Is the Tangerine Offer of Cash for Transferring Your RRSPs to Them a Good Deal? Where Should I Consider Keeping my RRSP Investments?

Recently, Tangerine sent me a big package in the mail offering me a cash incentive if I transferred my RRSP savings to them. My first reaction was “Why could they afford to send me this ad, but not afford to send me a letter advising me of their new $45 fee to transfer a RRSP or TFSA out from Tangerine to another bank?” After feeling miffed for a while, I read through the package to see whether their RRSP transfer offer was a good deal or not: here’s what I decided.

Most Places Charge You a Fee to Transfer Out Your RRSP

The first thing you should be wary of if you are considering transferring some or all of your RRSP to Tangerine is that most banks, credit unions and brokerages charge you a fee if you transfer out your RRSP assets. (When this was written, People’s Trust did not charge a fee: so there are some good guys out there.)

PC Financial, for example, charges $50 to transfer out some or all of your RRSP savings. (See: http://www.banking.pcfinancial.ca/mkt/bankaccounts/nofeebankaccount-en.html and click on Charges Apply to get the list of various fees.)
* * * * *
**TASKS TO COMPLETE:**
A) List every financial institution that the RRSP transfer article mentions by name.
B) Using the RRSP transfer article, give a short reply to each of these:
(i) How much is Tangerine's new fee to transfer an RRSP or TFSA out to another bank?
(ii) Which institution did not charge a fee when the article was written?
(iii) What should be clicked on the PC Financial page to get the list of fees?
C) Does each statement agree with the RRSP transfer article? Mark it yes or no and quote the words that decide it.
(i) The Tangerine package arrived by mail.
(ii) PC Financial charges its transfer fee only when all of the RRSP savings are moved out.
(iii) The author left the Tangerine package unread.

**SUPPLIED MATERIAL:**
* * * * *
0.2405], ["N", 0.8333, 1.0, 0.2405], ["N", 0.6667, 0.1667, 0.2405], ["N", 0.8333, 0.5, 0.2405], ["N", 0.0, 0.8333, 0.2405], ["N", 1.0, 0.3333, 0.2405], ["H", 0.3333, 1.0, 0.2628], ["H", 0.1667, 0.1667, 0.2628], ["H", 0.3333, 0.5, 0.2628], ["H", 0.5, 0.8333, 0.2628], ["H", 0.6667, 0.6667, 0.2628], ["H", 0.6667, 0.1667, 0.2628], ["H", 0.8333, 0.5, 0.2628], ["H", 0.0, 0.8333, 0.2628], ["H", 1.0, 0.3333, 0.2628], ["O", 0.6725, 0.1731, 0.7656], ["Al", 0.9585, 0.9714, 0.8982], ["Al", 0.4914, 0.6561, 0.6773], ["O", 0.0888, 0.4082, 0.8028], ["O", 0.6001, 0.4896, 0.9085], ["O", 0.9783, 0.5725, 0.8217], ["O", 0.5682, 0.1653, 0.7068], ["O", 0.4913, 0.0137, 0.9619], ["O", 0.3875, 0.7118, 0.6538], ["O", 0.6983, 0.3214, 0.8793], ["O", 0.3019, 0.8092, 0.703], ["O", 0.9327, 0.014, 0.8601], ["O", 0.3527, 0.5541, 0.9189], ["O", 0.4998, 0.8613, 0.9128], ["O", 0.9874, 0.5639, 0.8822], ["O", 0.7895, 0.6343, 0.7862], ["Al", 0.4065, 0.3081, 0.8201], ["O", 0.7589, 0.3542, 0.8124], ["O", 0.9995, 0.1281, 0.9221], ["Al", 0.622, 0.3431, 0.717], ["Al", 0.1836, 0.1608, 0.9345], ["O", 0.4677, 0.0103, 0.6535], ["O", 0.1301, 0.1448, 0.7688], ["Al", 0.8472, 0.115, 0.8467], ["O", 0.1618, 0.2921, 0.9593], ["Al", 0.9217, 0.6773, 0.8747], ["Al", 0.0031, 0.3459, 0.6661], ["O", 0.2736, 0.0294, 0.6895], ["O", 0.9498, 0.9399, 0.9607], ["O", 0.3852, 0.6544, 0.8157], ["O", 0.8856, 0.1682, 0.652], ["Al", 0.8689, 0.0013, 0.6652], ["O", 0.8677, 0.8967, 0.7504], ["Al", 0.573, 0.0657, 0.7364], ["O", 0.5292, 0.8031, 0.8611], ["O", 0.1997, 0.4978, 0.8609], ["Al", 0.7423, 0.8834, 0.7233], ["Al", 0.3508, 0.8381, 0.774], ["O", 0.3172, 0.2881, 0.9123], ["O", 0.7948, 0.6012, 0.6491], ["Al", 0.9111, 0.5893, 0.6756], ["O", 0.1627, 0.3589, 0.6523], ["O", 0.4608, 0.3255, 0.8577], ["O", 0.4003, 0.1714, 0.7983], ["Al", 0.6122, 0.5088, 0.7734], ["O", 0.7767, 0.9094, 0.9108], ["Al", 0.3706, 0.5648, 0.7386], ["O", 0.1929, 0.8344, 0.6474], ["Al", 0.5069, 0.7123, 0.7867], ["O", 0.3867, 0.7148, 0.7584], ["In", 0.2915, 0.3166, 0.6821], ["O", 0.9209, 0.784, 0.9044], ["Al", 0.0391, 0.0389, 0.7349], ["O", 0.3153, 0.1388, 0.9584], ["O", 0.7099, 0.8689, 0.651], ["O", 0.6131, 0.3063, 0.6496], ["O", 0.0834, 0.7749, 0.9619], ["Al", 0.4345, 0.4557, 0.9235], ["O", 0.3928, 0.9735, 0.7483], ["Al", 0.6336, 0.4629, 0.6668], ["O", 0.8661, 0.5511, 0.9337], ["O", 0.958, 0.2191, 0.7578], ["Al", 0.0113, 0.2806, 0.9404], ["O", 0.4899, 0.9177, 0.7988], ["Al", 0.1382, 0.3006, 0.7805], ["Al", 0.6844, 0.4951, 0.9429], ["O", 0.1402, 0.0267, 0.9065], ["O", 0.3676, 0.7131, 0.9657], ["O", 0.6225, 0.313, 0.9574], ["Al", 0.2486, 0.4896, 0.8241], ["In", 0.5782, 0.1577, 0.8052], ["O", 0.9968, 0.3676, 0.7023], ["Al", 0.833, 0.9942, 0.9456], ["O", 0.5094, 0.48, 0.9589], ["O", 0.9323, 0.3002, 0.8494], ["O", 0.7574, 0.4757, 0.6957], ["O", 0.28, 0.3569, 0.8102], ["Al", 0.3392, 0.838, 0.6669], ["O", 0.1308, 0.2018, 0.7121], ["Al", 0.2468, 0.5855, 0.9426], ["In", 0.2035, 0.0179, 0.784], ["Al", 0.2597, 0.9242, 0.72], ["O", 0.0727, 0.4788, 0.9598], ["O", 0.2117, 0.0975, 0.8404], ["O", 0.8069, 0.1113, 0.8097], ["Al", 0.0272, 0.4294, 0.8742], ["O", 0.3629, 0.5225, 0.701], ["In", 0.3156, 0.1419, 0.8798], ["Al", 0.006, 0.5395, 0.9213], ["O", 0.5768, 0.446, 0.8096], ["Al", 0.6407, 0.9012, 0.8895], ["O", 0.7756, 0.6629, 0.963], ["O", 0.2105, 0.421, 0.7502], ["Al", 0.4492, 0.865, 0.8353], ["O", 0.5033, 0.5753, 0.7633], ["O", 0.1369, 0.9477, 0.7399], ["O", 0.9759, 0.4873, 0.6528], ["Al", 0.9371, 0.7532, 0.9428], ["O", 0.6631, 0.8874, 0.9636], ["O", 0.6808, 0.9867, 0.7404], ["Al", 0.1132, 0.9104, 0.6698], ["O", 0.4694, 0.1162, 0.9056], ["O", 0.0105, 0.7572, 0.6889], ["O", 0.4907, 0.3367, 0.6923], ["Al", 0.7723, 0.5229, 0.8172], ["Al", 0.8318, 0.8132, 0.7847], ["O", 0.8578, 0.1611, 0.9606], ["O", 0.6069, 0.3869, 0.7509], ["Al", 0.0396, 0.9655, 0.8389], ["Al", 0.6275, 0.4267, 0.8743], ["O", 0.2046, 0.824, 0.7937], ["Al", 0.4566, 0.1603, 0.672], ["O", 0.5209, 0.534, 0.6536], ["O", 0.5077, 0.0515, 0.8467], ["O", 0.9889, 0.9146, 0.8036], ["Al", 0.5044, 0.8679, 0.9497], ["O", 0.6053, 0.7466, 0.7055], ["O", 0.0373, 0.8094, 0.8506], ["O", 0.0152, 0.9821, 0.6512], ["O", 0.274, 0.7807, 0.849], ["O", 0.7223, 0.0745, 0.8761], ["Al", 0.6032, 0.1445, 0.8779], ["Al", 0.0658, 0.3086, 0.7274], ["Al", 0.1247, 0.7416, 0.8275], ["In", 0.3303, 0.6891, 0.8842], ["O", 0.8907, 0.993, 0.7022], ["O", 0.7623, 0.5749, 0.855], ["O", 0.6807, 0.8113, 0.795], ["O", 0.3338, 0.1971, 0.6497], ["Al", 0.9319, 0.3917, 0.8164], ["Al", 0.7878, 0.1049, 0.7709], ["O", 0.1888, 0.6637, 0.9181], ["Al", 0.4733, 0.1488, 0.9433], ["O", 0.0024, 0.3768, 0.9109]]}, "definitions": "The barrier for holes is the channel's valence edge less the insulator's, and that for electrons is the insulator's conduction edge less the channel's. By our own rule, the glass's valence edge passes over one filled level for every 20 anions, which in oxides usually puts it 0.2 to 0.7 eV under the highest, and with nitrogen can put it further. Its conduction edge passes over up to as many empty levels that are spread over fewer than ten atoms.", "run_times": ["r²SCAN and HSE06 on the channel's crystal (4 atoms): 11 s on 16 vCPUs (Intel Xeon).", "melt, quench and vibrations of the glass with PET-MAD, 6 runs (125 atoms): 2,133 to 3,824 s each on 4 vCPUs (AMD EPYC, Intel Xeon).", "r²SCAN relaxation of the glass in the DFT code, 6 runs (125 atoms): 81 to 755 s each on 16 vCPUs (AMD EPYC, Intel Xeon).", "levels of the glass in the DFT code, once with HSE06 and twice with dielectric-dependent PBE0, 6 runs (125 atoms): 150 to 313 s each on 16 vCPUs (AMD EPYC, Intel Xeon).", "melt and quench of the insulator on the channel with PET-MAD, 10 runs (302 atoms): 1,565 to 1,977 s each on 16 vCPUs (AMD EPYC).", "r²SCAN relaxation of the stack in the DFT code, 10 runs (392 atoms): 258 to 489 s each on 16 vCPUs (AMD EPYC, Intel Xeon)."]}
flat-band shifts, whose prefactor is too low for a hop in the bulk. In the method's main check, which it missed, singly charged ions' barriers in SiO₂ and As₂Se₃ were about a quarter too low.", "known_errors": "Cells' barriers scatter by a median 21% of their mean. A missed chain leaves a barrier too high, and a missed site too low. Searched twice as hard from another seed, 11 barriers under 2.8 eV moved by a mean of 7% (37% at worst). Higher ones are usually too high: 11 moved by a mean of 12% (39% at worst), mostly downwards. The RPA, at r²SCAN's structures, differed from 113 full shells' barriers by a mean of 4%, and VASP's r²SCAN from 14 barriers by 1%. In cells four times as large, 9 barriers at charge +1 moved by a mean of 1.4%, and 3 other saddles weren't found again. Real films have rarer and deeper traps, and other defects, than a few small cells do.", "film_alone": {"atoms_in_a_cell": {"Si": 44, "N": 62, "H": 26}, "density_g_per_cm3": 2.55, "r²SCAN_permittivity_at_Γ_as_a_median_of_three_cells": {"static": 6.71, "optical": 3.53}, "gap_at_Γ_eV": {"r²SCAN": 4.3, "r²SCAN+rVV10": 4.19, "PBEsol": 3.71, "HSE06": 5.17, "DD-PBE0": 6.19}, "flaws_summed_over_these_cells": {"N with 4 bonds": 1, "N with 2 bonds": 1}}, "definitions": "A cell's barrier is the highest top on the lowest chain of hops found that takes the guest from its lowest site to a site at least 10 Å away, and counts from the lowest site. The search, in r²SCAN, pulled the guest from the low sites in many directions, ran elastic bands between some of them, converged the saddles that mattered, and relaxed to both sides of each. The other methods were run only at the first site and r²SCAN's one or two highest tops, so they can miss their own highest. It's that atom's own barrier, with no field and no other defect. The charge is the whole cell's, and the barrier has no correction for its images. The film's strain energy is that of its atoms as they stand, with the guest taken away, over the untouched film. Its lasting change compares the last site with the first, each emptied and relaxed. Two of the film's atoms count as bonded up to 0.33 Å over their covalent radii's sum, unless both are Si, Ge, B or P and they share two or more N, O or C neighbours. A bond is listed as broken or made only if their distance also changes by over 0.5 Å, and a metal's contacts with metals, Si or Ge aren't listed.", "this_charge's_mean_energy_over_the_stablest_at_mid-gap_eV": {"r²SCAN": 0.0, "HSE06": 0.0}, "mean_barrier_eV": {"r²SCAN": 2.7, "r²SCAN+rVV10": 2.69, "PBEsol": 2.35, "HSE06": 2.63, "DD-PBE0": 2.63}, "methods_spread_percent_of_r²SCAN's": 13, "methods_agree_on_the_cells'_order": true, "rates": {"about": "log₁₀ of the rate a second of such a move, from each method's mean barrier, with an assumed prefactor of 10¹³ a second, no field, and the film and the charge unchanged. An error of 0.2 eV is 1.5 powers of ten at 400 °C.", "100 °C": {"r²SCAN": -23.5, "r²SCAN+rVV10": -23.3, "PBEsol": -18.7, "HSE06": -22.5, "DD-PBE0": -22.5, "r²SCAN's_slowest_and_fastest_cells": [-31.4, -16.3]}, "400 °C": {"r²SCAN": -7.2, "r²SCAN+rVV10": -7.1, "PBEsol": -4.6, "HSE06": -6.7, "DD-PBE0": -6.7, "r²SCAN's_slowest_and_fastest_cells": [-11.6, -3.2]}}, "by_cell": {"cell 1": {"search": "170 pulls and 4 bands met 36 sites and 11 converged saddles, in 5,012 force calls, of which the last 4,036 gained little or nothing.", "barrier_eV": {"r²SCAN": 2.17, "r²SCAN+rVV10": 2.18, "PBEsol": 1.86, "HSE06": 2.07, "DD-PBE0": 2.07}, "r²SCAN": {"lowest_site": {"film's_bonds_changed": "none", "neighbours_Å": "N 2.74", "guest's_Bader_charge_e": 0.74, "cell's_moment_μB": 0, "film's_strain_energy_eV": 0.47, "atoms_within_3.6_Å_of_the_guest_xyz": "H 1.84 0.50 1.83; H 0.42 0.18 -2.68; N 0.42 -2.60 0.75; H -2.19 -1.50 0.93; N -1.96 1.25 -1.72; N -1.28 2.63 0.58; H -0.47 -2.72 1.22; H -0.50 3.08 0.12; N 0.70 1.14 -2.89; H 2.59 1.53 -1.07; H -2.96 0.58 1.29; N 3.22 -0.86 0.06; Si -2.61 2.16 -0.38; Si 2.94 -0.48 1.74; N -0.88 -2.86 -1.77; Si -0.76 2.05 -2.72; Si 0.52 -3.36 -0.80; H 2.73 2.18 0.66"}, "highest_top": {"distance_from_the_lowest_site_Å": 9.0, "film's_bonds_changed_since_then": "none", "neighbours_Å": "H 2.33, N 2.36, N 2.74", "guest's_Bader_charge_e": 0.65, "cell's_moment_μB": 0, "film's_strain_energy_eV": 1.21, "atoms_within_3.6_Å_of_the_guest_xyz": "H -1.06 1.00 1.82; N 1.62 -0.08 -1.72; H -1.43 1.07 -1.56; H -0.79 -1.18 1.94; H 1.99 0.59 1.76; N -2.67 -0.59 0.20; H 1.74 0.90 -1.95; N 1.26 0.63 2.46; Si 0.27 -0.71 2.86; Si -2.61 0.19 -1.38; Si -2.46 0.63 1.60; Si 2.84 -0.73 -0.67; N 2.19 -2.09 0.17; N 3.39 0.52 0.34"}, "hops": [{"top_eV": 0.75, "neighbours_at_the_top_Å": "H 2.35, N 2.73", "next_site_eV": 0.1, "neighbours_there_Å": "N 2.70", "guest_moves_Å": 5.5, "film's_largest_move_Å": 2.0, "lesser_sites_passed": 4}, {"top_eV": 0.94, "neighbours_at_the_top_Å": "N 2.45, N 2.76, Si 2.97", "next_site_eV": 0.2, "neighbours_there_Å": "H 2.32, N 2.65, N 2.72", "guest_moves_Å": 4.0, "film's_largest_move_Å": 2.1}, {"top_eV": 0.61, "neighbours_at_the_top_Å": "H 2.17, N 2.64, N 2.69", "next_site_eV": 0.39, "neighbours_there_Å": "N 2.57, Si 3.04", "guest_moves_Å": 2.3, "film's_largest_move_Å": 0.8}, {"top_eV": 2.17, "neighbours_at_the_top_Å": "H 2.33, N 2.36, N 2.74", "next_site_eV": 0.34, "neighbours_there_Å": "H 2.35, N 2.72", "guest_moves_Å": 4.6, "film's_largest_move_Å": 0.8}], "film's_bonds_changed_at_the_end": "none", "lasting_change_in_the_film_eV": 0.0}}, "cell 2": {"search": "4 paths that a learned potential proposed, 225 pulls and 5 bands met 65 sites and 16 converged saddles, in 8,235 force calls, of which the last 4,753 gained little or nothing.", "barrier_eV": {"r²SCAN": 3.29, "r²SCAN+rVV10": 3.27, "PBEsol": 2.84, "HSE06": 3.19, "DD-PBE0": 3.21}, "r²SCAN": {"lowest_site": {"film's_bonds_changed": "none", "neighbours_Å": "none (the nearest is H at 2.65)", "guest's_Bader_charge_e": 0.7, "cell's_moment_μB": 0, "film's_strain_energy_eV": 0.56, "atoms_within_3.6_Å_of_the_guest_xyz": "H 2.52 -0.72 -0.37; N -2.71 0.55 -0.25; N -0.43 -2.75 -0.12; H -2.46 1.37 0.30; N 1.31 -1.60 -2.08; N -1.06 1.66 -2.40; H -1.43 -2.77 -0.31; N 3.15 0.02 -0.10; H -1.66 -0.46 2.82; N 1.41 2.72 -1.29; H -1.07 3.18 -0.37; N 2.31 -0.98 2.27; Si -2.59 0.91 -1.98; Si 2.99 0.49 1.54; H -0.32 2.54 2.25; N 2.29 2.14 1.44; H 2.31 -1.76 -1.90; Si -0.34 3.10 -1.63; Si 0.52 -3.09 -1.59; H 1.66 -0.83 3.03"}, "highest_top": {"distance_from_the_lowest_site_Å": 7.9, "film's_bonds_changed_since_then": "none", "neighbours_Å": "N 2.42, N 2.50, N 2.63, Si 2.93", "guest's_Bader_charge_e": 0.64, "cell's_moment_μB": 0, "highest_filled_level": {"over_the_film's_valence_edge_eV": 0.4, "share_on_the_guest": 0.28}, "film's_strain_energy_eV": 1.97, "atoms_within_3.6_Å_of_the_guest_xyz": "N -0.38 -2.25 -0.80; N 1.82 1.64 0.51; H 0.49 -2.12 -1.30; N -1.68 0.52 -1.96; H 2.37 1.24 -0.25; H -2.39 0.17 -1.30; N -0.52 0.51 2.67; N 1.72 -2.09 0.87; N -2.03 1.98 0.22; Si 0.11 -2.80 0.83; Si -1.28 1.91 1.81; Si -1.42 2.17 -1.53; Si 0.85 2.99 0.11; N 0.22 2.77 -1.45; H 1.07 0.72 -2.96; N -0.82 -2.36 2.24; Si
* * * * *
**COMPLETED EXERCISE:**
A) Tangerine, People’s Trust, PC Financial

B)
(i) $45
(ii) People’s Trust
(iii) Charges Apply

C)
(i) Yes: "Tangerine sent me a big package in the mail"
(ii) No: "charges $50 to transfer out some or all of your RRSP savings"
(iii) No: "I read through the package"